New Oxysulfide Perovskites for Photocatalytic and Photovoltaic Applications

PART 1: NON-TECHNICAL SUMMARY

Perovskite materials are ternary metal oxides known to be useful as solar cell materials where solar energy can be absorbed and stored. They are stable in aqueous and acidic environments and are generally composed of highly abundant elements; however, they are plagued by low photovoltaic efficiencies and low stability. The primary challenge is to increase this efficiency while maintaining the stability and use of abundant, nontoxic elements.

To address this issue at a fundamental materials chemistry level, this project, supported by the Solid State and Materials Chemistry program in the Division of Materials Research, is focused on establishing synthetic strategies to prepare a new class of materials, sulfide and oxysulfide perovskites. The syntheses of sulfide and oxysulfide perovskites are not well known or understood.

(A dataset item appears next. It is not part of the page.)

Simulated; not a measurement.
{"series": "Adsorption of single atoms on Si(111), with one CH₃ on each top Si atom", "what_changes": "the element", "about": "These values are gathered from the members' own records, and the series may have further members that aren't given here. A pair of members is compared in the methods that have both. The methods disagree on it if two put it in opposite orders, each by more than any stated margin, and it's otherwise too close to tell if one is within that margin. Signs are counted likewise. A percentage is null where the mean size is within the margin. Agreement between methods doesn't show that they're right.", "quantities": [{"quantity": "adsorption energy, in eV", "methods_and_checks": ["Plane-wave PAW DFT, with one adsorbate in a periodic slab's cell. A learned potential proposed the poses, r²SCAN+rVV10 relaxed the best, and the other functionals took its lowest structure, which they relaxed again on metals and left as it was elsewhere, so another form may be lower in them. Each value is for the lowest structure found in which the adsorbate stays whole, counted from the clean slab and the free adsorbate, and is negative for binding. A member that reacted in every start has no such value, and is missing. Reactions weren't searched for and no barrier was calculated, so a member with no remark on a lower product may be only metastable too. Members can also differ in their cell, as each one's coverage shows, and unlike surfaces in their slab's thickness and in how fully they're ended."], "members": [{"member": "H", "note": "0.9 per nm²; H bonded to the surface's Si at 1.58 Å, with 1 Si–Si bond of the slab opened, reaching below the outermost atoms; the search also met a lower product of a reaction, at -1.66 eV in r²SCAN+rVV10; its class is unchecked against measurements; its own record has a doubt", "r²SCAN+rVV10": -0.48, "rev-vdW-DF2": -0.58, "RPBE-D3": -0.4, "HSE06-D3": -0.33}, {"member": "N", "note": "0.9 per nm²; N bonded to the surface's Si at 1.73 Å, with 1 Si–Si bond of the slab opened, reaching below the outermost atoms; its class is unchecked against measurements", "r²SCAN+rVV10": -3.81, "rev-vdW-DF2": -4.1, "RPBE-D3": -3.67, "HSE06-D3": -3.72, "ωB97M-V": -3.74}, {"member": "F", "note": "0.9 per nm²; F bonded to the surface's Si at 1.67 Å, with 1 Si–Si bond of the slab opened; its class is unchecked against measurements", "r²SCAN+rVV10": -2.96, "rev-vdW-DF2": -3.1, "RPBE-D3": -2.69, "HSE06-D3": -2.69, "ωB97M-V": -2.78}, {"member": "Cl", "note": "0.9 per nm²; no bond to the surface; its class is unchecked against measurements; its own record has a doubt", "r²SCAN+rVV10": -1.05, "rev-vdW-DF2": -1.2, "RPBE-D3": -1.15, "HSE06-D3": -0.72}], "agreement": {"margin": 0.05, "all methods": {"on_each_member's_sign": {"agree": 4, "disagree": 0}, "on_each_pair's_order": {"agree": 6, "disagree": 0}}, "rev-vdW-DF2 against r²SCAN+rVV10": {"on_each_member's_sign": {"agree": 4, "disagree": 0}, "on_each_pair's_order": {"agree": 6, "disagree": 0}, "mean_difference": -0.17, "mean_absolute_difference_as_percent_of_the_mean_size": 8.2, "mean_absolute_difference_in_changes_between_members_as_percent_of_their_mean_size": 4.9}, "RPBE-D3 against r²SCAN+rVV10": {"on_each_member's_sign": {"agree": 4, "disagree": 0}, "on_each_pair's_order": {"agree": 6, "disagree": 0}, "mean_difference": 0.0975, "mean_absolute_difference_as_percent_of_the_mean_size": 7.1, "mean_absolute_difference_in_changes_between_members_as_percent_of_their_mean_size": 9.8}, "HSE06-D3 against r²SCAN+rVV10": {"on_each_member's_sign": {"agree": 4, "disagree": 0}, "on_each_pair's_order": {"agree": 6, "disagree": 0}, "mean_difference": 0.21, "mean_absolute_difference_as_percent_of_the_mean_size": 10.1, "mean_absolute_difference_in_changes_between_members_as_percent_of_their_mean_size": 7.1}, "ωB97M-V against r²SCAN+rVV10": {"on_each_member's_sign": {"agree": 2, "disagree": 0}, "on_each_pair's_order": {"agree": 1, "disagree": 0}, "mean_difference": 0.125, "mean_absolute_difference_as_percent_of_the_mean_size": 3.7, "mean_absolute_difference_in_changes_between_members_as_percent_of_their_mean_size": 12.9}}}]}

Outcomes from this project will lay the foundation to impact solar energy technology to benefit society’s future energy needs. Additionally, as part of this project, graduate and undergraduate students are actively involved in hands-on training, scientific workshops and conferences, and mentorship experiences. A suite of literature-based active learning and teaching tools on solid-state and materials chemistry is developed as part of this project as well and will be disseminated via the IONIC VIPeR website.

PART 2: TECHNICAL SUMMARY

This project, supported by the Solid State and Materials Chemistry program in the Division of Materials Research, is focused on establishing synthetic strategies of a new class of sulfide and oxysulfide perovskite materials, for which the syntheses are currently unknown or not understood. Conventional perovskites, ABO3 (A = s, d, or f metal and B = transition metal) are appealing solar energy materials because of their stability and inclusion of highly abundant elements.

One major limitation of ABO3, however, is that they typically possess band gaps that are too large to efficiently absorb and store solar energy. The motivation for synthesizing novel sulfide and oxysulfide perovskites, ABS3 and AB(O,S)3 is to establish stable inorganic materials that could exhibit higher efficiency when integrated into photovoltaic devices.

This project provides scientific training and career development of graduate and undergraduate students through hands-on experiences, scientific workshops and conferences, and mentorship. A suite of literature-based active learning and teaching tools advancing solid-state and materials chemistry education of chemistry undergraduates is developed as part of this project as well.

This award reflects NSF's statutory mission and has been deemed worthy of support through evaluation using the Foundation's intellectual merit and broader impacts review criteria.